» **REQUIRED ACTION**: Print out each record, keeping it identical to the original.

*** Begin section ***

Calculated properties

Compound; Symmetry; System; Method; Remark; Mean atomic volume [Å³ per atom]; experiment
Ga₂Al₂Ni₇; P-6m2, hexagonal; -3% (0001) biaxial strain; DFT-PBE; -; 11.9; -
4H-Ge; P63/mmc; +4.5% biaxial strain in the (0001) plane; DFT-PBE; -; 25.8; unstrained Ge (Fd-3m): volume = 22.64 Å³/atom (298 K, diffraction)
Cs₂Rb₂PBr; R-3m, rhombohedral; -; DFT-PBE; -; 51.4; -
ZrHfO₄; P-4m2, tetragonal; +1.2% (001) biaxial strain; MACE-MPA-0 (machine-learned potential); -; 11.8; -
Mo₂SnTe₆; P-3m1, trigonal; -; rev-vdW-DF2; -; 27.1; -
Mo₂WNbSe₈; P3m1, trigonal; under 4 GPa; GFN1-xTB (tight binding); -; 17.8; -
SnInAuO₄; Pmc2₁, orthorhombic; -; SevenNet-l3i5 (machine-learned potential); -; 13.9; -
Pt4Pd; C2/m; +0.5% biaxial strain in the (001) plane; EAM (force field); -; 15.0; -
SnTiSi₂O₈; Pmmm, orthorhombic; -; MACE-MPA-0 (machine-learned potential); -; 9.9; -
CSi5; P-6m2; -; Tersoff (force field); -; 16.3; -
Zn₂HgMg₃O₆; Cm, monoclinic; -; MACE-MPA-0 (machine-learned potential); -; 13.1; -
ReAsF; P-6m2; at 1.5 GPa; PBE+D3(BJ); -; 14.4; -
SnLi₄SiAs₄; Amm2, orthorhombic; -; DFT-PBEsol; -; 20.6; -
Pb₂SbNbO₆; Pmm2, orthorhombic; -; DFT-PBEsol; -; 16.3; -
CrTiCN; P4/mmm, tetragonal; -; MACE-MPA-0 (machine-learned potential); not the ground state; 8.9; -
Co₆MoW; P-6m2, hexagonal; under 10 GPa; DFT (r2SCAN); doubtful; 10.9; -
NbTi₂ZrHfN₅; Imm2, orthorhombic; uniaxial strain ε = +2% along [010]; PET-OMAD-S (machine-learned potential); -; 10.7; -
Ge₄SSe₃; P4/mmm, tetragonal; -; PET-OMAD-S (machine-learned potential); -; 20.9; -
Ta₃HfSi₄; Pmmm, orthorhombic; under 5 GPa; PET-OMAD-S (machine-learned potential); -; 15.4; -
ScBN2; P4/mmm; -; DFT-PBEsol; -; 9.1; -
Co2Ni3Cu2; R3m; -3% biaxial strain in the (0001) plane; EAM (force field); -; 10.7; -
Mo₂Re₂TaP₅; Amm2, orthorhombic; under 7.5 GPa; DFT (LDA); -; 13.7; -
Mo₂S₃Se; Pmn2₁, orthorhombic; -; rev-vdW-DF2; -; 18.9; -
Mn; Fm-3m, cubic; under 2 GPa; DFT-PBE; doubtful; 10.7; Mn (I-43m) at ambient pressure: volume = 12.21 Å³/atom (298 K, diffraction)
Ga₃InN₃As; P3m1, trigonal; uniaxial strain ε = +2.4% along [0001]; DFT-PBEsol; -; 15.0; -
Sb₈Se₃Te; P3m1, trigonal; -3.6% (0001) biaxial strain; DFT-PBE; -; 29.0; -
PbSiC2; R3m; -; BLYP; -; 15.3; -
LaBa₃As₂; Immm, orthorhombic; -; MACE-MPA-0 (machine-learned potential); -; 35.9; -
Nb₂AsP; Imm2, orthorhombic; -; PET-OMat-S (machine-learned potential); -; 17.0; -
Cu₂HOI; Pnma, orthorhombic; -; DFT-PBEsol; -; 17.2; -
GaInPSb; Pmm2, orthorhombic; +1.2% (100) biaxial strain; DFT-PBE; -; 28.6; -
ZrC; P6₃/mmc, hexagonal; -; DFT-PBE; -; 15.5; ZrC (Fm-3m): volume = 12.98 Å³/atom (298 K, diffraction)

*** End section ***

» **THE ANSWER**:
Calculated properties

Compound; Symmetry; System; Method; Remark; Mean atomic volume [Å³ per atom]; experiment
Ga₂Al₂Ni₇; P-6m2, hexagonal; -3% (0001) biaxial strain; DFT-PBE; -; 11.9; -
4H-Ge; P63/mmc; +4.5% biaxial strain in the (0001) plane; DFT-PBE; -; 25.8; unstrained Ge (Fd-3m): volume = 22.64 Å³/atom (298 K, diffraction)
Cs₂Rb₂PBr; R-3m, rhombohedral; -; DFT-PBE; -; 51.4; -
ZrHfO₄; P-4m2, tetragonal; +1.2% (001) biaxial strain; MACE-MPA-0 (machine-learned potential); -; 11.8; -
Mo₂SnTe₆; P-3m1, trigonal; -; rev-vdW-DF2; -; 27.1; -
Mo₂WNbSe₈; P3m1, trigonal; under 4 GPa; GFN1-xTB (tight binding); -; 17.8; -
SnInAuO₄; Pmc2₁, orthorhombic; -; SevenNet-l3i5 (machine-learned potential); -; 13.9; -
Pt4Pd; C2/m; +0.5% biaxial strain in the (001) plane; EAM (force field); -; 15.0; -
SnTiSi₂O₈; Pmmm, orthorhombic; -; MACE-MPA-0 (machine-learned potential); -; 9.9; -
CSi5; P-6m2; -; Tersoff (force field); -; 16.3; -
Zn₂HgMg₃O₆; Cm, monoclinic; -; MACE-MPA-0 (machine-learned potential); -; 13.1; -
ReAsF; P-6m2; at 1.5 GPa; PBE+D3(BJ); -; 14.4; -
SnLi₄SiAs₄; Amm2, orthorhombic; -; DFT-PBEsol; -; 20.6; -
Pb₂SbNbO₆; Pmm2, orthorhombic; -; DFT-PBEsol; -; 16.3; -
CrTiCN; P4/mmm, tetragonal; -; MACE-MPA-0 (machine-learned potential); not the ground state; 8.9; -
Co₆MoW; P-6m2, hexagonal; under 10 GPa; DFT (r2SCAN); doubtful; 10.9; -
NbTi₂ZrHfN₅; Imm2, orthorhombic; uniaxial strain ε = +2% along [010]; PET-OMAD-S (machine-learned potential); -; 10.7; -
Ge₄SSe₃; P4/mmm, tetragonal; -; PET-OMAD-S (machine-learned potential); -; 20.9; -
Ta₃HfSi₄; Pmmm, orthorhombic; under 5 GPa; PET-OMAD-S (machine-learned potential); -; 15.4; -
ScBN2; P4/mmm; -; DFT-PBEsol; -; 9.1; -
Co2Ni3Cu2; R3m; -3% biaxial strain in the (0001) plane; EAM (force field); -; 10.7; -
Mo₂Re₂TaP₅; Amm2, orthorhombic; under 7.5 GPa; DFT (LDA); -; 13.7; -
Mo₂S₃Se; Pmn2₁, orthorhombic; -; rev-vdW-DF2; -; 18.9; -
Mn; Fm-3m, cubic; under 2 GPa; DFT-PBE; doubtful; 10.7; Mn (I-43m) at ambient pressure: volume = 12.21 Å³/atom (298 K, diffraction)
Ga₃InN₃As; P3m1, trigonal; uniaxial strain ε = +2.4% along [0001]; DFT-PBEsol; -; 15.0; -
Sb₈Se₃Te; P3m1, trigonal; -3.6% (0001) biaxial strain; DFT-PBE; -; 29.0; -
PbSiC2; R3m; -; BLYP; -; 15.3; -
LaBa₃As₂; Immm, orthorhombic; -; MACE-MPA-0 (machine-learned potential); -; 35.9; -
Nb₂AsP; Imm2, orthorhombic; -; PET-OMat-S (machine-learned potential); -; 17.0; -
Cu₂HOI; Pnma, orthorhombic; -; DFT-PBEsol; -; 17.2; -
GaInPSb; Pmm2, orthorhombic; +1.2% (100) biaxial strain; DFT-PBE; -; 28.6; -
ZrC; P6₃/mmc, hexagonal; -; DFT-PBE; -; 15.5; ZrC (Fm-3m): volume = 12.98 Å³/atom (298 K, diffraction)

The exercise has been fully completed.